**Required work**
According to the article on the gospel and militant Islam, which two Christian warriors from church history wrote about the two great battles?

What can the gospel teach us about defeating militant Islam?
The recent spate of Islamic State sponsored attacks has again thrust the militant group onto the world stage. While military and intelligence forces attempt to stop their physical movements and financial strength, it is apparent that it takes more to stop an ideology.
This is the first in a series of articles that explores this topic. By comparing the gospel with militant Islam I want to highlight the differences in ideology.
The two great battles
Two Christian warriors from church history, Augustine and Luther, both wrote about the two great battles we face. The greater battle, they say, is within: with sin, our self-focused thoughts and submitting to Jesus rather than our self.
The lesser battle is against those who oppose the faith. And while militant Islam has a similar concept of an inner and outer battle, Christianity is different in that it "fights" and wins, not by its own efforts but through what Jesus has done. Let me explain the Christian view of these two battles before comparing it to militant Islam.
The inner battle
The gospel message is this inner battle. "Gospel" is a word that describes the good news that we are no longer at war with God. We have now been reconciled to Him through Jesus. This battle of the sinful nature is what Paul describes in saying that while we were still sinners Christ died for us (Romans chapter 5 verse 8).
We are no longer captive to sin and subject to its wage: death. And while we still might ignore God, the punishment has been paid in full and we are set free from its result. This battle has been won by Jesus. You really have to read 1 Corinthians chapter 15 to see this. It is brilliant! The point is, Jesus has won the inner battle for us by taking away the penalty.

**Available data**
"amorphous SiO₂ with 4.1 OH per nm²", "r²SCAN+rVV10": -1.0, "rev-vdW-DF2": -0.86, "optB88-vdW": -1.27, "HSE06-D3(BJ)": -1.04, "ωB97M-V": -1.13}, {"member": "bare Ru(0001)", "r²SCAN+rVV10": -1.41, "rev-vdW-DF2": -1.07, "optB88-vdW": -1.32}, {"member": "bare W(110)", "r²SCAN+rVV10": -1.98, "rev-vdW-DF2": -1.62, "optB88-vdW": -1.62}], "agreement": {"margin": 0.1, "all methods": {"on_each_member's_sign": {"agree": 4, "disagree": 0}, "on_each_pair's_order": {"agree": 3, "disagree": 0, "too_close_to_tell": 3}}, "rev-vdW-DF2 against r²SCAN+rVV10": {"on_each_member's_sign": {"agree": 4, "disagree": 0}, "on_each_pair's_order": {"agree": 5, "disagree": 0, "too_close_to_tell": 1}, "mean_difference": 0.255, "mean_absolute_difference_as_percent_of_the_mean_size": 18.5, "mean_absolute_difference_in_changes_between_members_as_percent_of_their_mean_size": 25.5}, "optB88-vdW against r²SCAN+rVV10": {"on_each_member's_sign": {"agree": 4, "disagree": 0}, "on_each_pair's_order": {"agree": 4, "disagree": 0, "too_close_to_tell": 2}, "mean_difference": -0.0275, "mean_absolute_difference_as_percent_of_the_mean_size": 18.3, "mean_absolute_difference_in_changes_between_members_as_percent_of_their_mean_size": 71.7}, "HSE06-D3(BJ) against r²SCAN+rVV10": {"on_each_member's_sign": {"agree": 2, "disagree": 0}, "on_each_pair's_order": {"agree": 1, "disagree": 0}, "mean_difference": -0.145, "mean_absolute_difference_as_percent_of_the_mean_size": 13.6, "mean_absolute_difference_in_changes_between_members_as_percent_of_their_mean_size": 161.5}, "ωB97M-V against r²SCAN+rVV10": {"on_each_member's_sign": {"agree": 2, "disagree": 0}, "on_each_pair's_order": {"agree": 1, "disagree": 0}, "mean_difference": -0.175, "mean_absolute_difference_as_percent_of_the_mean_size": 16.4, "mean_absolute_difference_in_changes_between_members_as_percent_of_their_mean_size": 69.2}}}, {"quantity": "the energy of the fastest reaction's top on the layer with one molecule missing, from the reactants, in eV", "methods_and_checks": ["Plane-wave PAW DFT on slabs in the DFT code. Learned potentials proposed the structures, r²SCAN+rVV10 converged them, and any other method is a single point on those. Energies have no zero-point terms. Each member has the fastest of its searched reactions, by transition-state theory at 250 °C and 10 Pa, so the sort can change along the series. A product can fall back until its by-product leaves, or until a further step uses it up, which is assumed to take a second. An H atom that splits off an arriving molecule on a metal is assumed not to return. The layer is one packing in a small periodic cell, on an ideal slab, and a missing molecule repeats in every cell. A real layer has a range of gaps, and boundaries and dirt, and can spread aside to make room. A co-reactant can also change it, as by hydrolysing a silane's remaining ligands. So these numbers don't say whether a real film grows. No barrier in a layer has been checked against a measurement. Forty cases on layers were searched again, from another seed and with twice the effort. In r²SCAN+rVV10, 76 bound states moved by 0.06 eV on average (5% of the binding), and three were lower by 0.2 to 0.9 eV. 126 reactions' tops moved by 0.15 eV (13% of their mean distance from the gas's level): 12 were lower by 0.2 to 1.3 eV, and 14 higher by 0.2 to 1.0. So the fastest rate at 250 °C moved over a hundredfold on 17 of 75 faces. Both searches share their potentials and their rules for sites, and can miss the same path. These are calculated steps on ideal slabs, and no forecast of whether or where a film grows, even where the methods agree. A rule that we built on such steps called 22 of 50 published cases of selective deposition rightly (44%), where always saying “no selectivity” gets 25."], "members": [{"member": "amorphous HfO₂ with 6.7 OH per nm²", "note": "O–H* + Hf(MeCp)₂Me(OMe) → O–Hf(MeCp)₂(OMe)* + CH₄.", "r²SCAN+rVV10": 0.43, "rev-vdW-DF2": 0.65, "optB88-vdW": 0.14, "HSE06-D3(BJ)": 0.28, "ωB97M-V": 0.46}, {"member": "amorphous SiO₂ with 4.1 OH per nm²", "note": "O–H* + Hf(MeCp)₂Me(OMe) → O–Hf(MeCp)₂Me* + MeOH.", "r²SCAN+rVV10": -0.26, "rev-vdW-DF2": -0.03, "optB88-vdW": -0.47, "HSE06-D3(BJ)": -0.25, "ωB97M-V": -0.44}, {"member": "bare Ru(0001)", "note": "Hf(MeCp)₂Me(OMe) → C₁₄H₁₉HfO* + H*, by C–H scission.", "r²SCAN+rVV10": -1.68, "rev-vdW-DF2": -1.1, "optB88-vdW": -1.18}, {"member": "bare W(110)", "note": "Hf(MeCp)₂Me(OMe) → Hf(MeCp)₂(OMe)* + Me*. Its top is a constrained structure, and no saddle.", "r²SCAN+rVV10": -1.86, "rev-vdW-DF2":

**Exercise answer**
Augustine and Luther